▶ What is being asked
Every line containing "thermochemical" should be identified and copied from the data below.

=-=-=-=-=

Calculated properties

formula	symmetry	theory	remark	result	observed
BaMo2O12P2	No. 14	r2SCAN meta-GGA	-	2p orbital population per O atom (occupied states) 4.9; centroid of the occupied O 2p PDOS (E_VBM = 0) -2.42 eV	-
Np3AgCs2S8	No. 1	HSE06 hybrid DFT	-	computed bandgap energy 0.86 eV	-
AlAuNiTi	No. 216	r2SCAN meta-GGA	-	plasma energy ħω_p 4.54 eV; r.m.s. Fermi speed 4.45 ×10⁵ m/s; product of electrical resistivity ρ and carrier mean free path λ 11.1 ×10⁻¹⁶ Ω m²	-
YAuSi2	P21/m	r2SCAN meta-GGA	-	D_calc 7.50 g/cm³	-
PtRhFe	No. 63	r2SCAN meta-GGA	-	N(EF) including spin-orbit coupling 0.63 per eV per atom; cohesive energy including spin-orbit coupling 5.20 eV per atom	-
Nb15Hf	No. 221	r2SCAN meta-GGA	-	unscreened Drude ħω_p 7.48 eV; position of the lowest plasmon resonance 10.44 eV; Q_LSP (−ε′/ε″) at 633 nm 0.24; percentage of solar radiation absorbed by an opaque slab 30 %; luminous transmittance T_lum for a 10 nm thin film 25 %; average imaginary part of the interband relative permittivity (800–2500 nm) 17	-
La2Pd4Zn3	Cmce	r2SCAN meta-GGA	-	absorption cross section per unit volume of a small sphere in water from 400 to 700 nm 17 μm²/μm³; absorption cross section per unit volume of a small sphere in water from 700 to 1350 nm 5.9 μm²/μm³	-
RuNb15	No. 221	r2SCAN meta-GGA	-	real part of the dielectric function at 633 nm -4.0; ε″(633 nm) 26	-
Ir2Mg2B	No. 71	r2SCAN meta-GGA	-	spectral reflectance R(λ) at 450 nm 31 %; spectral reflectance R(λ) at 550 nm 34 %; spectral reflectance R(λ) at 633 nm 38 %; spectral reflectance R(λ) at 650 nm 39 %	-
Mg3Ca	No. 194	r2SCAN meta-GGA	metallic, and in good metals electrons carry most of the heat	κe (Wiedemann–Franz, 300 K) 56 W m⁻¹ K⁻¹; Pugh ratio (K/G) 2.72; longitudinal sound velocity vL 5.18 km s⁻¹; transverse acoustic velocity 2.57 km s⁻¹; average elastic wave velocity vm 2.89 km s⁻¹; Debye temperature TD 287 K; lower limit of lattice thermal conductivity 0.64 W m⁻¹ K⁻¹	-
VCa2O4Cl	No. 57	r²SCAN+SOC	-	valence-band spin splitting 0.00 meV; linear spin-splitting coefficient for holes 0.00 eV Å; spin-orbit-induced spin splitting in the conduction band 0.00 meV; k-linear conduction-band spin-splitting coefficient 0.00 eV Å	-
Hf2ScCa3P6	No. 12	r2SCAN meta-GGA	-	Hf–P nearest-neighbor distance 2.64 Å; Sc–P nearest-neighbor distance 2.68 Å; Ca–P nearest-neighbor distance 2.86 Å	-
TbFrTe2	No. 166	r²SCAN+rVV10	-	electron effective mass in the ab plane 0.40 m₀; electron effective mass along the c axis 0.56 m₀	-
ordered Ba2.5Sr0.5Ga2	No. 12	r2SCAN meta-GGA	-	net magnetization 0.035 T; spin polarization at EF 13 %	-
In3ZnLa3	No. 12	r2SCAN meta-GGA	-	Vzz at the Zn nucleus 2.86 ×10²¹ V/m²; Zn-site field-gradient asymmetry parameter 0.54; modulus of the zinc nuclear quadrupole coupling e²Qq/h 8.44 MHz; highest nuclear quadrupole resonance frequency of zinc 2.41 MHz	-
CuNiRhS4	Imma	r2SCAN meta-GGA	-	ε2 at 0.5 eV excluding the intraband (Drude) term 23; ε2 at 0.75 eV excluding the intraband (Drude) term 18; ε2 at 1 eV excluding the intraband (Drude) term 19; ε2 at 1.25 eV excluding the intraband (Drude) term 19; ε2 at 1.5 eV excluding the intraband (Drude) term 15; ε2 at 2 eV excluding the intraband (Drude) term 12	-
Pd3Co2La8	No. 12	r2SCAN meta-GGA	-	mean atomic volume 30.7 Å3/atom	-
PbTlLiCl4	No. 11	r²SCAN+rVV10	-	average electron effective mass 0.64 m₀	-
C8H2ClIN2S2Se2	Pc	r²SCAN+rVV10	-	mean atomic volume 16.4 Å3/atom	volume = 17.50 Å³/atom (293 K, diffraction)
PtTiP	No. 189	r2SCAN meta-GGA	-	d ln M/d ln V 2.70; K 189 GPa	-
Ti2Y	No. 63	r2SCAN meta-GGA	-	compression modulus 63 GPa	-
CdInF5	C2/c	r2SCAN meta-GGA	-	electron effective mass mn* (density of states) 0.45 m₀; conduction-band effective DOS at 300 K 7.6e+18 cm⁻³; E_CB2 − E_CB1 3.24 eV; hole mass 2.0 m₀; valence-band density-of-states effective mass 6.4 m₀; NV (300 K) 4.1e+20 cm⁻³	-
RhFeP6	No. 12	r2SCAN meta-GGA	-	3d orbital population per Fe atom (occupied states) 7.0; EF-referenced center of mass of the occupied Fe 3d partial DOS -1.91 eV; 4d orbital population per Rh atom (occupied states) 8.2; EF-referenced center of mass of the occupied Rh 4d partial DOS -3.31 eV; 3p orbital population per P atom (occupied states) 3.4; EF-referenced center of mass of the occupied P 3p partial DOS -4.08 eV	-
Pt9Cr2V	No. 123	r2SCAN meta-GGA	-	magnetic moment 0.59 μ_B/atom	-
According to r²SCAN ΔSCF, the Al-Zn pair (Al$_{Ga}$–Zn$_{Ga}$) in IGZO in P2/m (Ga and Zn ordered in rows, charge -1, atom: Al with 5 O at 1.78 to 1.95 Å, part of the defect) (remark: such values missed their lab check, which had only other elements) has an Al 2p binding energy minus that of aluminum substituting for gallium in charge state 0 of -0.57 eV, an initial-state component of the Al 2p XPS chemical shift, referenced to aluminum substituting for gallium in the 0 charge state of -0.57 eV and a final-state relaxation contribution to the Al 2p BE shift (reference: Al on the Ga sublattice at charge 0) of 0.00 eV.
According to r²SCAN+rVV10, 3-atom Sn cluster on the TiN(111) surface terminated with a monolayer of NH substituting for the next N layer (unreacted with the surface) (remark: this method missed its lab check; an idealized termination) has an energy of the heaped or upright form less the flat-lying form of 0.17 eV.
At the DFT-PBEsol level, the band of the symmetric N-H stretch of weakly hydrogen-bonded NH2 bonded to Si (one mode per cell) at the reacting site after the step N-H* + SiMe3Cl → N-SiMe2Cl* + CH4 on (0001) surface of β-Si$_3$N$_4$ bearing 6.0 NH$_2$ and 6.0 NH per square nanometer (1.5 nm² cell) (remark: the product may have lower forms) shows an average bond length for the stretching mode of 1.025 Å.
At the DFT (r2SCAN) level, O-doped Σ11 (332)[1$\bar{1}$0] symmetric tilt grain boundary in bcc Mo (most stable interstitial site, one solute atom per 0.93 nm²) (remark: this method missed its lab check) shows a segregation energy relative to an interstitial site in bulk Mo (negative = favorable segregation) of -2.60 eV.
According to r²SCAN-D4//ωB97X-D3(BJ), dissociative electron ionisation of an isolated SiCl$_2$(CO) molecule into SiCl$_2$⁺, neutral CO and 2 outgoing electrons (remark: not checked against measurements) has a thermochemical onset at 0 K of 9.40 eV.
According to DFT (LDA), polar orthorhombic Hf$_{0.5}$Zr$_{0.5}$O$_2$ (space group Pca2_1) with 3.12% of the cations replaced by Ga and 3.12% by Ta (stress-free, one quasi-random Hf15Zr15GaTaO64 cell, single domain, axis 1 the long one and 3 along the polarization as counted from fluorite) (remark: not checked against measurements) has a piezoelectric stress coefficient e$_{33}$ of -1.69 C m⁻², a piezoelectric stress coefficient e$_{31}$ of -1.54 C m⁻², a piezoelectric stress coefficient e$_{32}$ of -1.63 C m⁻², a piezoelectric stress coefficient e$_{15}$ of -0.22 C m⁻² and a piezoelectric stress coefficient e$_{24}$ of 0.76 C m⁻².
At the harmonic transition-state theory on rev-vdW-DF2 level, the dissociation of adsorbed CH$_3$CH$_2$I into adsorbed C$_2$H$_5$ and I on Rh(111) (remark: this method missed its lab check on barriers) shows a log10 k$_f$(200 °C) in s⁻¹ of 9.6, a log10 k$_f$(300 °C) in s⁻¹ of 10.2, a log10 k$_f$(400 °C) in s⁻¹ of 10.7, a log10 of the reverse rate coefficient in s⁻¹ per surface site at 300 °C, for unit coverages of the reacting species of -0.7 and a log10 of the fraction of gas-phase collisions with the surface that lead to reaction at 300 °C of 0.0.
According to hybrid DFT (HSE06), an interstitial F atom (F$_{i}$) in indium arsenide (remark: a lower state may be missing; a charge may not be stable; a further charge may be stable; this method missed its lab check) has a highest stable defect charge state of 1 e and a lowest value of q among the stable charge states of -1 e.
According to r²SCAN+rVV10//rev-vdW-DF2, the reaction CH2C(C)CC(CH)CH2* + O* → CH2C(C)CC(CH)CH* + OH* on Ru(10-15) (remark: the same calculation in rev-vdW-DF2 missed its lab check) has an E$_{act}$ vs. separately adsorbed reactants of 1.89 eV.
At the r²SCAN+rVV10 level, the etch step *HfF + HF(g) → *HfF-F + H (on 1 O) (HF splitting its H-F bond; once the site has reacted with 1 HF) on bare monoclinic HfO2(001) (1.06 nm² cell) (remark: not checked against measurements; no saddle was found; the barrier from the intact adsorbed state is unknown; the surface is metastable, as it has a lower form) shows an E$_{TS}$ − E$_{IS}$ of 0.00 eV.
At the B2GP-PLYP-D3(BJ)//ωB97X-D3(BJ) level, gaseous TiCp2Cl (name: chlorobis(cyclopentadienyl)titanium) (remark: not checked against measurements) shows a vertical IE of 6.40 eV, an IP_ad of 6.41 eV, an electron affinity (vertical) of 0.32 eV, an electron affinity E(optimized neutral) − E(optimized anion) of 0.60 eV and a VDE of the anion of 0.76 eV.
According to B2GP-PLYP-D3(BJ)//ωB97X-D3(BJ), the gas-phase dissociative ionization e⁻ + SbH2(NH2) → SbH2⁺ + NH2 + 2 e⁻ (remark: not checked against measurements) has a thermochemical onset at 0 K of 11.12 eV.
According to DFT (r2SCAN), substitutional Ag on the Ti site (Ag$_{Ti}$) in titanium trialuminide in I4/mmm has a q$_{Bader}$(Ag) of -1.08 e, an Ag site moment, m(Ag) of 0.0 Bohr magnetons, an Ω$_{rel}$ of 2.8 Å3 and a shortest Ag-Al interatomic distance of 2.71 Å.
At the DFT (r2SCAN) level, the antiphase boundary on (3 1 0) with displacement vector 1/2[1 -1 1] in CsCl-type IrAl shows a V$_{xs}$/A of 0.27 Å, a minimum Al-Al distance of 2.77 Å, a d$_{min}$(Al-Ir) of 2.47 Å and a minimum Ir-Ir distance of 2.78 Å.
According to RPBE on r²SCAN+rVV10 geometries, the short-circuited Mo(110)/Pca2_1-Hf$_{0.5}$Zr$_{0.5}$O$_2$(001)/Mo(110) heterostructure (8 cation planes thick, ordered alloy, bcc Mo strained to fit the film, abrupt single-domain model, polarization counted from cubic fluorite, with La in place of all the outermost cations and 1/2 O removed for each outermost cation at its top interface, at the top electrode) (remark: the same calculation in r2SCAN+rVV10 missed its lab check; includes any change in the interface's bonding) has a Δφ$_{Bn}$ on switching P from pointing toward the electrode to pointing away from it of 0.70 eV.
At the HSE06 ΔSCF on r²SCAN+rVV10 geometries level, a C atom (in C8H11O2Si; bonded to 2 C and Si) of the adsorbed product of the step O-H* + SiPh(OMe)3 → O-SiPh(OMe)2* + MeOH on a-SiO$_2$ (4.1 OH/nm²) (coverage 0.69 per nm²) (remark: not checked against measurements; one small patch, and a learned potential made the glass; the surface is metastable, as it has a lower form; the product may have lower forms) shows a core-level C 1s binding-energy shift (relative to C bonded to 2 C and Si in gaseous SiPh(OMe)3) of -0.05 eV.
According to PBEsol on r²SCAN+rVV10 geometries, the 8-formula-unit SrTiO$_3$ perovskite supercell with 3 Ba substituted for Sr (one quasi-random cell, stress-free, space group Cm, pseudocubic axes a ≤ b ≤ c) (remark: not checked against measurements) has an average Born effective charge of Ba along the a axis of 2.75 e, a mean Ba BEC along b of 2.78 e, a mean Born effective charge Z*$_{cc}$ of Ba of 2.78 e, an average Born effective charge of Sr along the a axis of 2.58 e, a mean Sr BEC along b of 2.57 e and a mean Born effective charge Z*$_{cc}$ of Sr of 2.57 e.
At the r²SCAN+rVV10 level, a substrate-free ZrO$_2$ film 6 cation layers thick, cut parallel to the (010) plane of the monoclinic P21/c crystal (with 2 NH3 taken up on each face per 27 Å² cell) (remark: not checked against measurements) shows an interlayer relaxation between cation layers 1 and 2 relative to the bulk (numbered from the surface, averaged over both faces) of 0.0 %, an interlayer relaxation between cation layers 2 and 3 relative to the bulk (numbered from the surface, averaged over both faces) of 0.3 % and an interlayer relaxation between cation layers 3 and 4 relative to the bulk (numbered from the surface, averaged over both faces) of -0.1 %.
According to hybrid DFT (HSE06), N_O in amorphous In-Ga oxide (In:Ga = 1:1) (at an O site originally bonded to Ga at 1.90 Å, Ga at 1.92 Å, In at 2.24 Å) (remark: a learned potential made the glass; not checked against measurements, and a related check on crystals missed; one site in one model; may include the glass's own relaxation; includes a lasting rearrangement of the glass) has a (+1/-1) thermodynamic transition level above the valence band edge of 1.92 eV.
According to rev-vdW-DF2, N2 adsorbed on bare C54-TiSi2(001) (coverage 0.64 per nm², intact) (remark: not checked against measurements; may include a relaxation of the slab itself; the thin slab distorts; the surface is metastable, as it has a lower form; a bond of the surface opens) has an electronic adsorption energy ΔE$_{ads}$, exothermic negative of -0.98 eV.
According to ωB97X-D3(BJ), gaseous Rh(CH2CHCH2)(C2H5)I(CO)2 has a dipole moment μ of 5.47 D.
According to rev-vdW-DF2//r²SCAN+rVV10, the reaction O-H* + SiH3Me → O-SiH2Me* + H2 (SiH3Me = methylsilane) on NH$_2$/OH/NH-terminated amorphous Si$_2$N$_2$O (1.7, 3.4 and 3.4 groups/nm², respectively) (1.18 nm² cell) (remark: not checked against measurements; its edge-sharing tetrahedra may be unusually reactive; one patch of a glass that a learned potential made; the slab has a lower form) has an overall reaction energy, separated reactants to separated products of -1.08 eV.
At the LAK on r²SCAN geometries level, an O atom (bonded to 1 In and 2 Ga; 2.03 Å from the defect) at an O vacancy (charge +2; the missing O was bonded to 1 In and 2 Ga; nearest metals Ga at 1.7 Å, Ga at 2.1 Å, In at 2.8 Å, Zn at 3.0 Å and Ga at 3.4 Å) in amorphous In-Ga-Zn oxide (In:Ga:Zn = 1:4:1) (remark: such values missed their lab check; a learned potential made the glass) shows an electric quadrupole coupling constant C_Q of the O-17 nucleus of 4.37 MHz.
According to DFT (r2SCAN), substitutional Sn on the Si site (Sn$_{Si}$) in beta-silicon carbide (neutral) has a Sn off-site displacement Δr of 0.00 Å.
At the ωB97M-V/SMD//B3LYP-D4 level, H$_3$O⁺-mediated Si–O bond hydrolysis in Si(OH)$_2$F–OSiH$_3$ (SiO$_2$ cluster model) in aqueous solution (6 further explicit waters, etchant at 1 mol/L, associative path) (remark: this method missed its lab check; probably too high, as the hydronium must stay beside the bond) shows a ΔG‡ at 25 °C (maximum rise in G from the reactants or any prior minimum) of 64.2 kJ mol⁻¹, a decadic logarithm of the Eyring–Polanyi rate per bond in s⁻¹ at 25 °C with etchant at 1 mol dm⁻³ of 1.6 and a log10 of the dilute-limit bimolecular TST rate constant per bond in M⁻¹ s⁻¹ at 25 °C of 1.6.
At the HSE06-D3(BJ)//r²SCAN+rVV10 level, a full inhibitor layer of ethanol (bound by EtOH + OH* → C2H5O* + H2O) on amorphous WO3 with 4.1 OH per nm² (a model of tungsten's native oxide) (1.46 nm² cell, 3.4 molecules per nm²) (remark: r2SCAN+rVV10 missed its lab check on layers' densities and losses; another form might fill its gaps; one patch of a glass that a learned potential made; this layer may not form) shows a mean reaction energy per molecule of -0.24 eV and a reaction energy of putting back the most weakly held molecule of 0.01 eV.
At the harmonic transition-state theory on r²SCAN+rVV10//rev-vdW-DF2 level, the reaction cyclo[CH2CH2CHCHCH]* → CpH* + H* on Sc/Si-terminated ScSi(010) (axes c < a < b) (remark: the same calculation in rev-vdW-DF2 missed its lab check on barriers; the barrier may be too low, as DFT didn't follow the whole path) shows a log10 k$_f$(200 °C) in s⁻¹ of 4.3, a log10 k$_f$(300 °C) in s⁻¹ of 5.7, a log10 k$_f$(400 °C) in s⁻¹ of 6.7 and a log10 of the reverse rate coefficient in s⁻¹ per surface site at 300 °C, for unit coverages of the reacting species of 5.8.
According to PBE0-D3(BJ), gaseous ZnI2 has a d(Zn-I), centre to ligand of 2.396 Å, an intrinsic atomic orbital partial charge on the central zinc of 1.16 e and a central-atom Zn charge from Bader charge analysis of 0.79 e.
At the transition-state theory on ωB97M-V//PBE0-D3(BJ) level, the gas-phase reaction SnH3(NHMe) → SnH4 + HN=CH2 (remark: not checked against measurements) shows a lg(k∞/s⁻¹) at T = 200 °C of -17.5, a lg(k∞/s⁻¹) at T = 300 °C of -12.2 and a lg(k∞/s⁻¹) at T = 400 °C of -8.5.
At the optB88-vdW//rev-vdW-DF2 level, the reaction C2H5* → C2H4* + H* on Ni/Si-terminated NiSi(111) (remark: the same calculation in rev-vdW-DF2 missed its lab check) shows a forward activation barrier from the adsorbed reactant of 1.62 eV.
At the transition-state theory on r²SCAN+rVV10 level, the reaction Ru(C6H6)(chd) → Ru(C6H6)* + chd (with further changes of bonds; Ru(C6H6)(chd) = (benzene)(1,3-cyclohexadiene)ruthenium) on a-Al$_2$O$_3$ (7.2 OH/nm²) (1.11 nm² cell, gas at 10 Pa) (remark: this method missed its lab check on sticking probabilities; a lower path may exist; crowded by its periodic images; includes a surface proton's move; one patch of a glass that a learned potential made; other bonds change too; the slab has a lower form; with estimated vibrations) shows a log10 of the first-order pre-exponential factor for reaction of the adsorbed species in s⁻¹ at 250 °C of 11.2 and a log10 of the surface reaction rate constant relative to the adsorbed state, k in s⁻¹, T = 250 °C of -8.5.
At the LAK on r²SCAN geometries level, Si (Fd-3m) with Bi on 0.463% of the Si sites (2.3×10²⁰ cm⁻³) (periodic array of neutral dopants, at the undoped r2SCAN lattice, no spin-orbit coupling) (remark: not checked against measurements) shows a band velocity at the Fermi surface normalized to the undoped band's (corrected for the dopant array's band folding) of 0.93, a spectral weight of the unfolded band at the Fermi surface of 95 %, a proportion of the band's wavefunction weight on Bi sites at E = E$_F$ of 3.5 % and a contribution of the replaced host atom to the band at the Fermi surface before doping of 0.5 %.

=-=-=-=-=

▶ Task output
According to r²SCAN-D4//ωB97X-D3(BJ), dissociative electron ionisation of an isolated SiCl$_2$(CO) molecule into SiCl$_2$⁺, neutral CO and 2 outgoing electrons (remark: not checked against measurements) has a thermochemical onset at 0 K of 9.40 eV.
According to B2GP-PLYP-D3(BJ)//ωB97X-D3(BJ), the gas-phase dissociative ionization e⁻ + SbH2(NH2) → SbH2⁺ + NH2 + 2 e⁻ (remark: not checked against measurements) has a thermochemical onset at 0 K of 11.12 eV.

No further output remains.